A Brief History of ‘Silent Night’
The classic Christmas tune was first composed as a poem, and it was set to music for the first time in the winter of 1818
“Silent Night” is such an iconic Christmas song that it’s hard to imagine it’s not some ancient folk tune that wafted out of the mist one wintery night. But the song did not spring from some holly- and ivy-lined fairy glade, instead the origin of the peaceful song comes 200 years ago during a turbulent time in Europe.
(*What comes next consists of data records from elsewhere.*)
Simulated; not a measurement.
{"material": "amorphous HfSiO₄ on Si", "family": "amorphous insulators on silicon, germanium and other cubic channels", "design": {"channel": "Si", "host": "Hf", "guest": "Si", "share": 0.5, "nitrogen": 0}, "what": "one periodic stack of amorphous HfSiO₄ and Si(001), with two interfaces", "formula": "Hf20O96Si108", "method": "A stack is periodic, with two abrupt interfaces on Si(001), and has no native oxide, interlayer, hydrogen or fixed charge. The insulator has just enough extra anions to take the electrons of the faces' cut bonds. The insulator was melted and quenched between the faces by the learned potential PET-MAD, with every mass set to 25 u, under restraints that keep the channel whole, its back bonds free of anions, the anions apart and the film unpolarised. Then r²SCAN relaxed it for up to about eight steps at one k-point, with the channel's inner planes held, and lined up the two sides by the potentials at their atoms. The insulator's edges are medians over 6 cells of the glass alone, which PET-MAD quenched and r²SCAN relaxed. They are from PBE0 with 1/ε∞ of exact exchange, in one snapshot of PET-MAD's zero-point and 300 K vibrations. The channel's edges are HSE06's at r²SCAN's lattice, with the valence edge raised as spin–orbit coupling raises r²SCAN's. The code is our DFT code, but for the channel's lattice and spin–orbit shift and the glass's ε∞, which are VASP's.", "check_against_measurements": {"summary": "This method failed its check, against internal photoemission from one group on 12 channels and photoemission from seven groups on silicon. Between channels, a change in the insulator's conduction edge over the channel's valence edge was 0.68 eV off (root mean square), where 0.5 was allowed and predicting no change gives 0.70. A change of insulator was 0.69 eV off for electrons, against 0.64, and 0.87 for holes, against 0.92. Without silica, both were about twice as far off as predicting no change. Against internal photoemission, the conduction edges of insulators other than silica lay 0.5 eV too low on silicon, on average, and 0.5 eV too high on germanium. Barriers for holes were 0.7 eV too high on average, and Al₂O₃'s and HfO₂'s on silicon 0.9 to 2.3 eV too high. Nine of the alloy channels weren't compared, SiGe among them. The channel's gap, which the barrier for electrons subtracts, is unchecked, as are the density, the permittivity and the bonds.", "properties": {}}, "caveats": ["The potential feels no 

"stretching_constant_eV_per_Å2": 15.7}], "C's_neighbours_in_the_pure_crystal": [{"to": "3 Si", "distance_Å": 1.88, "stretching_constant_eV_per_Å2": 10.4}, {"to": "1 Si", "distance_Å": 1.9, "stretching_constant_eV_per_Å2": 9.7}], "principal_stiffnesses_against_moving_that_atom_alone_eV_per_Å2": {"Ge": [25.0, 25.8, 25.8], "C in the pure crystal": [23.9, 24.5, 24.5]}}}, "agreement": "At 300 K, 1e20 of these defects per cm³ lower the mean conductivity by 57% in r²SCAN, 60% in HSE06 and 60% in PBEsol. So the methods agree closely on the added resistivity, whose largest value is 1.13 times the smallest. Beside that of the C that it replaces, the guest's mean stiffness is 10% higher in r²SCAN, 7% higher in HSE06 and 5% higher in PBEsol. In every method the change of mass alone scatters more than that of the bonds. In every method there is a resonance.", "structure": {"host": {"cell_in_Å": {"r²SCAN": {"a": 3.076, "c": 10.071}, "HSE06": {"a": 3.069, "c": 10.048}, "PBEsol": {"a": 3.079, "c": 10.08}}, "sites_in_r²SCAN": [["Si", "2a", 0.0, 0.0, 0.0], ["Si", "2b", 0.3333, 0.6667, 0.25], ["C", "2a", 0.0, 0.0, 0.1874], ["C", "2b", 0.3333, 0.6667, 0.4381]], "starting_structure": "a calculated one from the Alexandria database"}, "the_guest's_place_in_r²SCAN_as_fractions_of_the_cell": [0.334, 0.667, 0.438], "nearby_atoms_in_r²SCAN_in_Å_from_the_guest_with_x_along_a_and_y_in_the_plane_of_a_and_b": [["Ge", 0.0, 0.0, 0.0], ["Si", 0.0, -2.04, 0.73], ["Si", -1.76, 1.02, 0.73], ["Si", 1.76, 1.02, 0.73], ["Si", 0.0, 0.0, -2.18], ["C", -1.58, 2.72, 0.0], ["C", 1.57, -2.73, 0.0], ["C", 3.15, 0.01, 0.0], ["C", 1.58, 2.73, 0.0], ["C", -3.15, 0.01, 0.0], ["C", -1.57, -2.73, 0.0], ["C", 0.0, -1.82, 2.59], ["C", -1.58, 0.91, 2.59], ["C", 1.58, 0.91, 2.59], ["C", 0.0, -1.82, -2.6], ["C", -1.58, 0.91, -2.6], ["C", 1.57, 0.91, -2.6]]}, "notes": {"on all the methods": ["These values are for this defect alone, spread at random, with no clusters or precipitates. The higher concentrations may be far more than the crystal can dissolve.", "Spin–orbit coupling is left out.", "In r²SCAN, the added resistivity at 1e20 per cm³ changes by 7.5% on the coarser mesh of wavevectors, by relaxation times, and by 2.2% if the second neighbours' own force constants come from the strain alone.", "At 1e21 per cm³, much of the conductivity by relaxation times (43% in r²SCAN, 44% in HSE06 and 43% in PBEsol) is our extrapolation to longer waves than the mesh holds, so the bulk values from that concentration up are rough. Such waves travel far, and a thin or fine-grained sample would conduct less.", "The pure crystal's own force constants and scattering rates were calculated once beforehand, in 308 core-hours, which the runs below leave out."]}, "run_times": ["r²SCAN relaxation in VASP, 2 runs (72 to 256 atoms): 254 to 999 s each on 32 vCPUs (AMD EPYC, Intel Xeon).", "r²SCAN relaxation in VASP (72 atoms): 56 s on 16 vCPUs (AMD EPYC).", "r²SCAN force constants in VASP (72 atoms): 951 s on 16 vCPUs (Intel Xeon).", "the change in the force constants, and the supercell's stability, 4 runs: 2 to 3 s each on 4 vCPUs (AMD EPYC, Intel Xeon).", "r²SCAN force constants in VASP, 3 runs (256 atoms): 1,393 to 1,931 s each on 32 vCPUs (AMD EPYC, Intel Xeon).", "the T-matrix, and the Boltzmann equation in phono3py, 3 runs: 256 to 259 s each on 16 vCPUs (AMD EPYC, Intel Xeon).", "HSE06 relaxation in VASP (72 atoms): 197 s on 16 vCPUs (AMD EPYC).", "HSE06 force constants in VASP (72 atoms): 1,517 s on 16 vCPUs (AMD EPYC).", "PBEsol relaxation in VASP (72 atoms): 196 s on 16 vCPUs (AMD EPYC).", "PBEsol force constants in VASP (72 atoms): 250 s on 16 vCPUs (AMD EPYC)."]}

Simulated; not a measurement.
{"title": "Native point defects in Al3Nb", "crystal": {"formula": "Al3Nb", "structure": "D022", "space group": "I4/mmm (139)", "r²SCAN conventional cell's edges in Å, and its angles": [3.834, 3.834, 8.579, 90.0, 90.0, 90.0]}, "method": "Plane-wave PAW DFT in our DFT code, in a periodic cell of 108 sites, at the perfect crystal's lattice at 0 K, with no spin–orbit coupling or zero-point energy. The learned potential PET-MAD proposed the starting structures, and gives none of the values. Structures and vibrations are r²SCAN's, without spin, with 0.25 eV of Gaussian smearing and k-points about 0.24 Å⁻¹ apart. Energies are single points on an interpolated mesh that is three times as fine, extrapolated from 0.15 eV of smearing to none, each with a search for lower electronic and magnetic states at 0.39 Å⁻¹. PBEsol and RPBE take those structures, scaled to their own volumes of the crystal. The smooth cutoff's middle is 360 eV in r²SCAN and 360 eV in the others. Each energy is corrected to zero pressure, by r²SCAN's stress and bulk modulus.", "lab_check": "This method missed its lab check. The main method differed from the measured values of 12 energies of vacancies' formation and migration by 13% on average; 5 elements' activation energies of self-diffusion by 3% on average; 5 elements' diffusion coefficients at high temperatures by a factor of 6.9 on average (all too low); 7 tracers' activation energies in compounds by 25% on average (5 too high); and 4 tracers' diffusion coefficients in compounds by a factor of 110 on average (all too low). Those are in Al, Co, Cu, Mo, MoSi2, Ni2Si, Ni3Al, NiAl, TiAl and W, and we found no firm value for Ru, Rh or Ir. Only the compounds' tracers were outside our limits. Compounds were taken as exactly stoichiometric, though a slight excess of one element can move their energies by more than these misses.", "our_tests": "In r²SCAN, in five or six crystals of high symmetry, cells of over twice the size moved 24 single defects' formation energies by 2% on average (0.13 eV at most), and 10 vacancies' barriers by 2% (0.08 eV). One of those cells' 9 searches for an interstitial missed its lowest form, by 0.2 eV. Denser k-points moved such energies by under 1% on average, and prefactors by up to threefold. A second search, on another potential, repeated 20 of 20 defects' barriers, and VASP's single points differed on 13 by under 1% on average (0.04 eV at most). But across all our crystals, a further search from another seed, which also allowed wider forms, found a form or route over 0.03 eV lower, or a new direction, for 30 of 700 bulk defects (4%). Those were redone, or say so.", "about": "Defects are dilute and in equilibrium, which a real film may be far from at 400 °C or less. All methods take their entropies from r²SCAN's classical harmonic vibrations, with any under 1.0 THz raised to that, and with an even thermal expansion to first order. Electrons' and spins' entropies are left out. A compound's formation energies are effective ones: the slope of the Arrhenius plot of a defect's number at 300 °C, at a fixed composition, which is about zero for the defect that holds an excess. An excess of either element is held in solution, though a real crystal may shed it as another phase. A defect's forms all take its lowest one's entropy. Lengths are in Å, volumes in Å³, charges in e and moments in μB. Bader charges are rough, and are left out where the program found their basins unstable.", "search": "Each unlike site's vacancy or antisite was shaken, and an extra atom was tried in the holes and as dumbbells. DFT relaxed the lowest few of each. A compound's vacancy may fall lower by taking in an atom of the other element, which isn't sought here.", "supercell": [[0.0, -11.5036, 0.0], [-11.5036, 0.0, 0.0], [5.7518, -5.7518, -12.8679]], "perfect crystal, in r²SCAN": {"Al": {"mean Bader charge": 0.19, "mean Bader volume": 14.07}, "Nb": {"mean Bader charge": -0.58, "mean Bader volume": 20.8}}, "sets of far-apart defects that keep the composition, eV": {"the vacancies of one formula unit": {"r²SCAN": 8.11, "PBEsol": 7.69, "RPBE": 6.86}, "one antisite of each kind": {"r²SCAN": 4.76, "PBEsol": 4.39, "RPBE": 4.23}, "Al's vacancy and interstitial": {"r²SCAN": 5.84, "PBEsol": 5.76, "RPBE": 5.38}, "Nb's vacancy and interstitial": {"r²SCAN": 9.18,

The continent was reeling in the aftermath of the Napoleonic Wars. Financial scarcity and insecurity abounded, further stoked by fires, floods and famine. But the conflict was, at least, finally over. In 1816, Josef Mohr, a Catholic priest from Oberndorf bei Salzburg, which had just come under Austrian rule, wrote a poem called “Stille Nacht" to commemorate the coming of peace. Then, he put the poem aside for two years.
He returned to the poem in the winter of 1818, according to CNN's John Malathronas, when the river Salzbach flooded into Mohr's parish church of Saint Nicholas. So the congregation could have music on Christmas Eve, Mohr asked school teacher and church organist Franz Xaver Gruber from the neighboring village of Arndorf to set his poem to music to be sung by two voices and a guitar. Gruber wrote the arrangement in an afternoon.
Because guitar was not an instrument approved by the Church, the duo waited until the conclusion of Christmas Eve mass before debuting the song. Mohr sang tenor and strummed the guitar while Gruber sang bass, with the congregation coming in on the chorus.
The song might have remained a one-night wonder, but when the organ repairman Karl Mauracher arrived, he heard the song and took the sheet music home with him to Tyrol, an area known for its choirs. The choirs began singing the tune, and eventually it was translated and spread around Europe. In 1839, it came to the United States when the Rainer Family Singers—think of The Sound of Music but more Dickensian—toured the New World.
According to Edward W. Schmidt at America magazine, by the 1850s, the carol was so popular and important that the Royal Hofkapelle (court orchestra) in Berlin wanted to trace its origins. The theory was that it may have been composed by Johann Haydn, the brother of well-known composer Joseph Haydn. Eventually, the inquiry made it back to Gruber, who wrote a brief history of the tune called “Authentic Origination of the Composition of the Christmas Carol ‘Silent Night.’”
The story doesn't end there. In 1912, according to the Austrian National Tourism Office, sculptor Joseph Mühlbacher wanted to create a memorial to the song’s originators. Though paintings of Gruber were made during his lifetime, Mohr always resisted having an image made. So Mühlbacher set about locating Mohr’s grave—yes, his grave—in the town of Wagrain, which was his last posting as a priest. He proceeded to dig up Mohr’s skull, using his remains to inform his sculpture of the two men. For several years, the skull remained in storage. When a chapel named after the song was constructed on the site of St. Nicholas church in the 1920s, Mohr's skull was embedded in the wall, where it remains today. Mühlbacher's sculpture of the two men, meanwhile, stands outside the Silent Night Chapel.
To celebrate the song's bicentennial, the Salzburg Museum is currently presenting an exhibit on its 200 year legacy, which will also be officially marked at 13 Silent Night locations around Salzburg, Upper Austria and Tirol.